Any parents with or know of a child in the bottom of their entering class at very selective college?

Interesting conversation. I think that there are many kids with GREAT potential in K, who are not served by the public schools. They fall so far behind their peers who are fortunate enough to be in a school system that is based on high achievement. Sadly, at some point, they can never keep up. My oldest recently spoke to me about this. My kiddo said, “at some point, there is no way a kid who has not attended the after school programs, camps, music and art lessons and all the rest can catch up. You can see it in the classes”. Even with very smart kids in a highly selective boarding school with great resources ( and that is high school) they just cannot work at the elite level. It made me pause.
So the achievement gap is real even if the basic intelligence gap is not. That means that kids without a proper background will be in the same selective college class as someone who has been groomed for this environment basically since birth.

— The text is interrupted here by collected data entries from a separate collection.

Relaxed surfaces of SnMn2Ni (F-43m)

Miller indices refer to the conventional cell with roughly a = 6.2 Å. A slab's termination, or an adsorbate's site, needn't be the most stable one. Unless it was free, the lattice is the bulk crystal's, which may come from another functional.

A (110) slab (8 Mn, 4 Ni and 4 Sn atoms, net moment 0.1 μB), relaxed in RPBE:
16
Lattice="4.4049 0 0 0 6.2294 0 0 0 20.8873" pbc="T T F"
Sn 0 6.098 6.304
Mn 0 3.108 7.16
Mn 2.202 1.186 7.414
Ni 2.202 4.907 7.482
Mn 0 5.035 8.932
Ni 0 1.401 9.031
Sn 2.202 3.145 9.379
Mn 2.202 0.04 9.741
Mn 0 3.154 11.146
Sn 0 0.03 11.508
Ni 2.202 4.516 11.856
Mn 2.202 1.92 11.956
Ni 0 1.792 13.405
Mn 0 4.301 13.473
Mn 2.202 6.223 13.727
Sn 2.202 2.984 14.583

A (110) slab with C added as an adsorbate (1 C, 16 Mn, 8 Ni and 8 Sn atoms, net moment 0.3 μB), relaxed in RPBE with the first 16 atoms held:
33
Lattice="4.4049 6.2294 0 -4.4049 6.2294 0 0 0 20.8873" pbc="T T F"
Sn 0 6.098 5.054
Sn 0 12.328 5.054
Mn 0 3.108 5.91
Mn 0 9.337 5.91
Ni -2.202 4.907 6.232
Ni 2.202 4.907 6.232
Mn -2.202 7.416 6.164
Mn 2.202 7.416 6.164
Mn 0 5.035 7.682
Mn 0 11.264 7.682
Ni 0 1.401 7.781
Ni 0 7.631 7.781
Sn -2.202 3.145 8.129
Sn 2.202 3.145 8.129
Mn -2.202 6.269 8.491
Mn 2.202 6.269 8.491
Mn 0 9.399 9.934
Mn 0 3.214 9.976
Sn 0 0.026 10.194
Sn 0 6.25 10.261
Ni -2.2 4.519 10.624
Ni 2.2 4.52 10.624
Mn -2.188 8.122 10.669
Mn 2.187 8.122 10.669
Ni 0 1.798 12.219
Ni 0 7.968 12.18
Mn 0 10.534 12.207
Mn 0 4.47 12.343
Mn -2.387 6.244 12.532
Mn 2.389 6.244 12.533
C 0.001 12.405 12.686
Sn -2.196 9.251 13.26
Sn 2.195 9.251 13.26

A (110) slab with O added as an adsorbate (16 Mn, 8 Ni, 1 O and 8 Sn atoms, net moment 0.1 μB), relaxed in RPBE with the first 16 atoms held:
33
Lattice="4.4049 6.2294 0 -4.4049 6.2294 0 0 0 20.8873" pbc="T T F"
Sn 0 6.098 5.054
Sn 0 12.328 5.054
Mn 0 3.108 5.91
Mn 0 9.337 5.91
Ni -2.202 4.907 6.232
Ni 2.202 4.907 6.232
Mn -2.202 7.416 6.164
Mn 2.202 7.416 6.164
Mn 0 5.035 7.682
Mn 0 11.264 7.682
Ni 0 1.401 7.781
Ni 0 7.631 7.781
Sn -2.202 3.145 8.129
Sn 2.202 3.145 8.129
Mn -2.202 6.269 8.491
Mn 2.202 6.269 8.491
Mn -0.016 9.296 9.939
Mn -0.005 3.241 10.019
Sn 0.033 6.22 10.196
Sn -0.029 0.041 10.301
Ni 2.257 4.504 10.533
Ni -2.255 4.576 10.581
Mn -2.214 8.062 10.615
Mn 2.15 8.201 10.754
Ni -0.061 1.87 12.183
Ni -0.079 7.826 12.24
Mn 0.139 10.405 12.222
Mn -0.327 4.548 12.478
Mn 2.287 6.156 12.472
Mn -2.372 6.387 12.535
Sn 2.08 3.204 13.079
O -0.741 6.186 13.373
Sn 2.149 8.936 13.472

A (110) slab (16 Mn, 8 Ni and 8 Sn atoms, net moment 0.2 μB), relaxed in RPBE with the first 16 atoms held:
32
Lattice="4.4049 6.2294 0 -4.4049 6.2294 0 0 0 20.8873" pbc="T T F"
Sn 0 6.098 5.054
Sn 0 12.328 5.054
Mn 0 3.108 5.91
Mn 0 9.337 5.91
Ni -2.202 4.907 6.232
Ni 2.202 4.907 6.232
Mn -2.202 7.416 6.164
Mn 2.202 7.416 6.164
Mn 0 5.035 7.682
Mn 0 11.264 7.682
Ni 0 1.401 7.781
Ni 0 7.631 7.781
Sn -2.202 3.145 8.129
Sn 2.202 3.145 8.129
Mn -2.202 6.269 8.491
Mn 2.202 6.269 8.491
Mn 0 3.168 9.891
Mn 0 9.397 9.891
Sn 0 0.031 10.258
Sn 0 6.261 10.257
Ni -2.203 4.52 10.618
Ni 2.203 4.52 10.618
Mn -2.203 8.158 10.702
Mn 2.203 8.158 10.702
Ni 0 1.795 12.152
Mn 0 4.307 12.226
Ni 0 8.024 12.153
Mn 0 10.536 12.226
Mn -2.203 6.236 12.481
Mn 2.203 6.236 12.481
Sn -2.203 9.218 13.332
Sn 2.203 9.218 13.332
Relaxed structures: KVF2Cl2

In KVF2Cl2, a fraction x of the F atoms was replaced by H. Every composition used one cell of 12 atoms with 4 of these sites, and the atoms and the lattice relaxed.

KVF2Cl2 (P4/mmm), spin-polarized, relaxed in PBEsol (Quantum ESPRESSO):
{"group": "P4/mmm", "cell": {"a": 3.843, "c": 8.023}, "sites": [["Cl", "2h", 0.5, 0.5, 0.2056], ["F", "2e", 0, 0.5, 0.5], ["K", "1a", 0, 0, 0], ["V", "1d", 0.5, 0.5, 0.5]]}

KVHFCl2 (Pmmm), spin-polarized, relaxed in PBEsol (Quantum ESPRESSO):
{"group": "Pmmm", "cell": {"a": 3.647, "b": 3.808, "c": 8.061}, "sites": [["Cl", "2t", 0.5, 0.5, 0.2094], ["F", "1d", 0.5, 0, 0.5], ["H", "1g", 0, 0.5, 0.5], ["K", "1a", 0, 0, 0], ["V", "1h", 0.5, 0.5, 0.5]]}

KVH2Cl2 (P4/mmm), spin-polarized, relaxed in PBEsol (Quantum ESPRESSO):
{"group": "P4/mmm", "cell": {"a": 3.619, "c": 8.065}, "sites": [["Cl", "2h", 0.5, 0.5, 0.215], ["H", "2e", 0, 0.5, 0.5], ["K", "1a", 0, 0, 0], ["V", "1d", 0.5, 0.5, 0.5]]}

Some folks talk about it being possible to close the gap. I would like to believe this was true. Sadly, even several decades ago when I attended an Ivy league college this was not the case. Some who came from some great inner city schools could do it ( again because they had the proper background). Others never closed the gap. They remained socially and to some degree economically disenfranchised from the college. They graduated but they were never able to fully take advantage of the resources the school provided, since, they were focused on catching up all four years.
We need to think of ways to address achievement gaps in primary school. One way is to reintroduce gifted programs. Another is to have specialized after school instruction at low, no cost. By the time a kid gets to high school it’s already pretty late. By college, it’s almost impossible to bridge this gap. Tutoring isn’t enough. Easy majors aren’t enough. So the student in this position is at a real disadvantage.